When the delayed SATS results eventually arrive, I’m sure there will be the regular navel gazing at the state of basic numeracy and literacy in UK schools. But what about those who were in primary schools 30 years ago?
This morning on BBC News Channel an interviewer was talking to an economist from the City. They were discussing the reduction in bank lending (a fall of 3% during June, with 32% year-on-year drop ) and its implications for the housing market and the economy in general. The interviewer asked if it was accelerating and the economist agreed, mentioning how the year-on-year drop had gone from 10% in one quarter to 20% in the next and now over 30%.
Of course these figures are all based on a year-on-year average that includes the period before the credit crunch began last autumn and in fact are consistent with a steady linear fall of around 3% per month for the 9 months since the Northern Rock collapse. That is an alarming rate of fall, but not evidence of an accelerating fall.
This apparent lack of basic numeracy reminds me of a discussion some years ago with senior financial executives who dismissed any attempt to quantify projected company income as ‘just numbers’. Having lost money in the Northern Rock collapse I wonder whether the executives in Northern Rock and other banks had a similar attitude!
I know it is easy for me as a trained mathematician to hold up my hands in horror, but still these are people who are playing not only with their own livelihoods, but also the lives of their investors, ordinary people and even the state of the entire economy.
We do have a peculiar attitude in the UK where it is acceptable for highly educated people (including many computer scientists) to just ‘not do math’, and furthermore say so with a level of pride, whereas to say the same about reading would be unconscionable. Other European countries seem far more numerate, so this seems to be a cultural phenomena not an intellectual problem.

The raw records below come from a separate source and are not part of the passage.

How well do first-principles methods describe AuCu3-type YPd3?

Volume. In the lab it is 16.83 Å³/atom (diffraction). Calculations give 17.09 Å³/atom with optB86b-vdW, 16.69 Å³/atom with PBEsol, 17.59 Å³/atom with PBE, 16.19 Å³/atom with LDA, 16.68 Å³/atom with AM05, 16.23 Å³/atom with HSE06+D3, 16.85 Å³/atom with PBE+D3, 17.17 Å³/atom with PET-MAD (a learned potential that was trained on r2SCAN), at its own relaxed structure and not DFT's, 18.61 Å³/atom with BLYP, 18.12 Å³/atom with RPBE, 17.19 Å³/atom with HSE06, 16.8 Å³/atom with revTPSS, 16.96 Å³/atom with TM and 17.17 Å³/atom with r2SCAN.

Lattice constant a. In the lab it is 4.073 Å (diffraction), 4.076 Å (ordered Cu3Au type) and 4.074 Å (AuCu3 I type (L1_2)). Calculations give 4.08 Å with SCAN, 4.128 Å with PBE, 4.016 Å with LDA, 4.089 Å with optB86b-vdW, 4.255 Å with vdW-DF2, 4.098 Å with r2SCAN, 4.098 Å with PBE0, 4.069 Å with r2SCAN+D3, 4.069 Å with PBE+D3, 4.058 Å with PBEsol, 4.159 Å with rVV10, 4.162 Å with BEEF-vdW, 4.019 Å with HSE06+D3 and 4.096 Å with HSE06.

Debye temperature. Measurements give 312 K (polycrystal, calorimetric, low-temperature specific heat). Calculations give 309.8 K with PET-OMAD-S (machine-learned potential), 286.2 K with PET-OMat-S (machine-learned potential), 315.4 K with r2SCAN, 325.9 K with PBEsol, 316.6 K with rev-vdW-DF2 and 331 K with LDA.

How well do first-principles methods describe La3Ge3Cl2 (C2/m)?

Volume: calculated: r2SCAN+rVV10 25.88 Å³/atom | measured: 25.76 Å³/atom (diffraction)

RhHg2 (P4/mmm): calculated and measured properties

### Formation energy
| source | value | notes |
|---|---|---|
| DFT-PBE | -0.017 eV/atom | calculated |
| r2SCAN+rVV10 | -0.049 eV/atom | calculated |
| rev-vdW-DF2 | 0.019 eV/atom | calculated |
| DFT-r2SCAN | -0.053 eV/atom | calculated |
| experiment | -13.6 kcal/mol, or -0.197 eV/atom | formation enthalpy, vapour pressure |

### Lattice constant a
| source | value | notes |
|---|---|---|
| DFT-r2SCAN | 4.583 Å | calculated |
| experiment | 4.551 Å | PtHg2 type |

### Volume
| source | value | notes |
|---|---|---|
| DFT-r2SCAN | 21.24 Å³/atom | calculated |
| rev-vdW-DF2 | 21.41 Å³/atom | calculated |
| DFT-PBE | 21.96 Å³/atom | calculated |
| r2SCAN+rVV10 | 20.86 Å³/atom | calculated |
| experiment | 20.70 Å³/atom | diffraction |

X1-Er2SiO5: theory against experiment

Volume
- calculated, r²SCAN: 12.14 Å³/atom
- experiment: 12.28 Å³/atom (diffraction)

Density: calculated and measured

Mn7C3 (Pnma): calculated: r²SCAN 6.83 g/cm³ | measured: 7.35 g/cm³ (X-ray density); 7.356 g/cm³ (X-ray)
Nd2SiO4Se (Pbcm): calculated: r²SCAN 6.18 g/cm³ | measured: 6.246 g/cm³ (orthorhombic, 111 K, calculated from X-ray cell)
ZnMn2O4 (I41/amd): calculated: GGA-PBEsol 5.326 g/cm³; HSE 5.25 g/cm³; r²SCAN 5.28 g/cm³; r2SCAN+rVV10 5.34 g/cm³; r2SCAN+U 5.24 g/cm³; r2SCAN+U+rVV10 5.29 g/cm³; GGA-PBE 5.12 g/cm³ | measured: 5.23 g/cm³ (hetaerolite, calculated from X-ray cell); 5.18 g/cm³ (hetaerolite); 5.2 g/cm³ (hetaerolite); 5.252 g/cm³ (hetaerolite, X-ray density)
LaCrO3 (Pnma): calculated: r2SCAN+rVV10 6.83 g/cm³; GGA-PBE 6.66 g/cm³; HSE 6.79 g/cm³; r²SCAN 6.76 g/cm³; r2SCAN+U 6.73 g/cm³ | measured: 6.74 g/cm³ (perovskite)
OsSi2 (Cmce): calculated: r²SCAN 9.66 g/cm³; r2SCAN+rVV10 9.7 g/cm³ | measured: 9.66 g/cm³ (orthorhombic)
zircon-type USiO4: calculated: r2SCAN+U 7.14 g/cm³; r²SCAN 7.17 g/cm³; GGA-PBEsol 7.278 g/cm³ | measured: 7.155 g/cm³ (coffinite (zircon type), 298 K, X-ray diffraction)
Hg3Se2Cl2 (I213): calculated: HSE06+D3 7.53 g/cm³; r²SCAN 7.12 g/cm³; GGA-PBE 6.72 g/cm³; HSE 6.92 g/cm³; r2SCAN+rVV10 7.42 g/cm³ | measured: 7.65 g/cm³ (cubic, X-ray density)
KTaO3 (Pm-3m): calculated: HSE06+D3 7.17 g/cm³; LDA 7.156 g/cm³; GGA-PBE 6.808 g/cm³; GGA-PBEsol 7.006 g/cm³; HSEsol 7.16 g/cm³; r²SCAN 7.01 g/cm³; r2SCANh 7.06 g/cm³; HSE 7.03 g/cm³ | measured: 7.015 g/cm³ (cubic, single crystal); 7.022 g/cm³ (cubic perovskite, calculated from crystal structure)
Nd4S3Br6 (C2/c): calculated: r2SCAN+rVV10 5.32 g/cm³ | measured: 5.35 g/cm³ (single crystal, measured density)
chalcopyrite LiInTe2 (I-42d): calculated: HSE 4.72 g/cm³; r2SCAN+rVV10 4.79 g/cm³; GGA-PBEsol 4.826 g/cm³; rev-vdW-DF2 4.67 g/cm³; HSEsol 4.83 g/cm³; r²SCAN 4.69 g/cm³; GGA-PBE 4.593 g/cm³ | measured: 4.87 g/cm³ (tetragonal)
fredrikssonite (Mg2MnO2(BO3)): calculated: r2SCAN+U 3.78 g/cm³ | measured: 3.84 g/cm³ (fredrikssonite, measured specific gravity, natural mineral); 3.8 g/cm³ (fredrikssonite, calculated from X-ray cell)
K3Li2Nb5O15 (P4bm): calculated: r²SCAN 4.27 g/cm³ | measured: 4.3 g/cm³ (tungsten bronze, single crystal); 4.42 g/cm³
Ce5Si3 (I4/mcm): calculated: r²SCAN 6.52 g/cm³ | measured: 6.079 g/cm³ (X-ray)
orthorhombic CaCl2 (Pnnm): calculated: GGA-PBEsol 2.249 g/cm³; r²SCAN 2.19 g/cm³; GGA-PBE 2.111 g/cm³; r2SCAN+rVV10 2.24 g/cm³; HSE 2.14 g/cm³ | measured: 2.15 g/cm³ (hydrophilite); 2.1 g/cm³ (298 K); 2.22 g/cm³ (orthorhombic)
cubic Laves phase TiBe2: calculated: GGA-PBE 3.3 g/cm³; r²SCAN 3.29 g/cm³; GGA-PBEsol 3.37 g/cm³ | measured: 3.23 g/cm³; 3.262 g/cm³ (X-ray density); 3.21 g/cm³ (powder, pycnometry)
NaO4I (I41/a): calculated: LDA 4.622 g/cm³ | measured: 4.12 g/cm³ (tetragonal, single crystal); 4.17 g/cm³; 4.174 g/cm³ (scheelite type, single crystal, X-ray density, X-ray diffraction)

I have heard that one of the best predictors of educational success is if a child is willing to put off a treat for another day. Mathematics does require doing work at one stage to see benefit maybe many years later, but this to some extent runs counter to the increasingly common expectation of students to want to know fully and completely how something is useful to them now.
Maybe the answer is for schools to have lessons in leaving sweeties until tomorrow … and perhaps remedial lessons for City economists who matured during the Thatcher years.